The Kogi State House of Assembly, the legislative arm of a state located at North-Central Nigeria, has summoned a publisher and two human rights activists to appear before it on August 28, 2013 to answer questions over an article published in a magazine on allowances for constituency projects.

Mr. Idris Miliki, the Executive Director for Centre for Human Rights and Conflict Resolution based in Lokoja, the State capital; Mr Ade Bada, the Publisher of The Public magazine, a local publication also based in Lokoja; and Comrade Iliasu Megida, a Kogi State-based human rights activist; were issued with summons on Friday over an article in The Public magazine titled "Kogi State House of Assembly: Lawmakers or Moneymakers".

The article examined the practice by the legislators of collecting constituency allowances, concluding that lawmakers rather than their constituents have been the beneficiaries of such allowances.

The article stated that in the last two years, the legislators had collected over N10 million (approx $62,000) without any meaningful project to show for expended funds.

Miliki and Megida were interviewed by The Public magazine and quoted in the article.

In the interview, Miliki noted that citizens expect lawmakers to share information, build transparency, promote accountability and encourage participation in governance, adding that democracy is not a spectator game with citizens or the electorates merely applauding or singing praises from the sidelines.

He advised that citizens or the electorate should also not be forced into a role of only making adversarial complaints or criticisms, and warned the lawmakers to learn not to undermine their constituents.

Miliki also stressed that when acts of irresponsibility are displayed by an elected representative, they betray the essence of democracy.

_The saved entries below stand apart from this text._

Calculations on an O atom (bonded to 2 In and 2 Zn; 3.18 Å from the defect) at an O vacancy (charge 0; the missing O was bonded to 1 In, 1 Ga and 2 Zn; nearest metals Ga at 1.5 Å, Zn at 1.7 Å, In at 2.3 Å, Zn at 2.6 Å and Zn at 3.3 Å) in am-InGaZnO4 with r2SCAN (remark: such values missed their lab check; a learned potential made the glass; the sign means little, as η is near 1) yield a ¹⁷O NMR quadrupolar coupling parameter C_Q of -2.03 MHz and a quadrupole asymmetry parameter η of 0.96.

Q: What does hybrid DFT (HSE06) give for Hf4IrRh3As4 (P-43m) (remark: doubtful: it includes the strain energy of another functional's geometry)?
A: The energy of mixing from HfRhAs and HfIrAs in the F-43m structure is -0.601 meV/atom.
{"compound": "barium fluorogermanate", "space_group": "R-3m", "method": "r2SCAN meta-GGA", "average Bader volume per Ba atom [Å³]": 22.9, "average Bader volume per Ge atom [Å³]": 5.4, "average Bader volume per F atom [Å³]": 13.7}
{"compound": "Sr2Pd4Sb3As", "space_group": "P-4m2", "method": "r2SCAN meta-GGA", "average Bader volume per Sr atom [Å³]": 19.3, "average Bader volume per Pd atom [Å³]": 22.0, "average Bader volume per Sb atom [Å³]": 25.9, "average Bader volume per As atom [Å³]": 22.5}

For his part, Megida wondered why funds are released directly to the lawmakers for constituency projects, arguing that it is against the rules to give public funds to legislators for constituency projects.

Faulting the idea of giving cash to the legislators as constituency allowances, Megida explained that what they ought have done was to identify their projects while the executive awards the contracts for them.

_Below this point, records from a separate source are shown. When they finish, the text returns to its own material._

α-quartz SiO$_{2}$ (P3$_{2}$21), (F$_{\mathrm{i}}$ + Zr$_{\mathrm{Si}}$) complex, charge -1, atom: F with 1 Zr at 2.01 Å and 3 O at 2.49 to 2.56 Å, part of the defect by PBEsol ΔSCF on r2SCAN geometries (remark: such values missed their lab check, which had only other elements) => F 1s BE shift referenced to the fluorine-on-oxygen defect with charge +1 -7.52 eV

Calculated properties

## Ta2TiHfSi8 (Cm)
LAK results
remark: doubtful: it includes the strain energy of another functional's geometry
formation energy referenced to the C2/m phases of TiTaSi4 and HfTaSi4: 1.707 meV per atom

Simulation summary

BiPt4Sb3Sc4 [P-43m] was studied in DFT-HSE06 (remark: doubtful: it includes the strain energy of another functional's geometry), where its mixing energy relative to ScPtSb and ScPtBi in the F-43m structure equals 1.809 meV per atom.
Within r2SCANh, Sc2Pt2BiSb [P-4m2] (remark: doubtful: it includes the strain energy of another functional's geometry) is found to have a mixing energy relative to ScPtSb and ScPtBi in the F-43m structure of 1.918 meV per atom.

Megida described the practice as an attempt to defraud the state.

Miliki said on August 22, he was summoned to the Office of the Speaker of House, Hon Jimoh Lawal and questioned before the Speaker, with about 12 other members of the House of Assembly as well as the Clerk of the House, Deacon Simon Momoh.

The House later deliberated on a motion by Mr. Akawu Salihu, the Chairman of the House Committee on Information, on the same day and in the ensuing debate, many members of the House described the article as malicious, saying it had put their reputations at stake.

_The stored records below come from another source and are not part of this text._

Simulation summary

The (100) facet of triclinic O$_{16}$ReTc$_{3}$Tl$_{2}$ [P$\bar{1}$, #2] was studied in band alignment in G0W0 (on r2SCAN's bands), where its ionisation potential of the most stable crystal face from one-shot GW equals 9.64 eV and its EA (G0W0) equals 5.64 eV.

Within HSEsol, tetragonal Ba$_{2}$O$_{3}$ [I4$_{1}$/amd, #141] is found to have a volume per atom of 17.8 Å^3/atom.

La6AgSb5 [C2/m] (compare: mixture) was studied in LDA against the same mixture relaxed again, where its formation energy with respect to competing phases (LDA) equals 62 meV atom⁻¹.

Within r²SCAN, monazite-type BiPO4 [P21/c] is found to have an electron self-trapping energy of 0.55 eV, a depth of the electron polaron state below the conduction band minimum of 1.90 eV and a self-trapping energy E$_{ST}$ of an electron polaron on a metal or metalloid atom of 0.55 eV.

SrNi2Ge (P63/mmc) was studied in r2SCAN, where its calculated E_gap equals 0.00 eV.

The House unanimously resolved that Bada, Miliki and Megida be asked to appear on the floor of the House on August 28, 2013.

In a legal opinion on the matter, an Abuja-based lawyer and Director of the Centre for Social Justice, Mr. Eze Onyekpere, argued that the House had no power, under the Constitution, over the human rights activists. The interview does touch on any of the items mention in the Constitution over which the House has investigative or legislative powers and could summon persons to appear before it.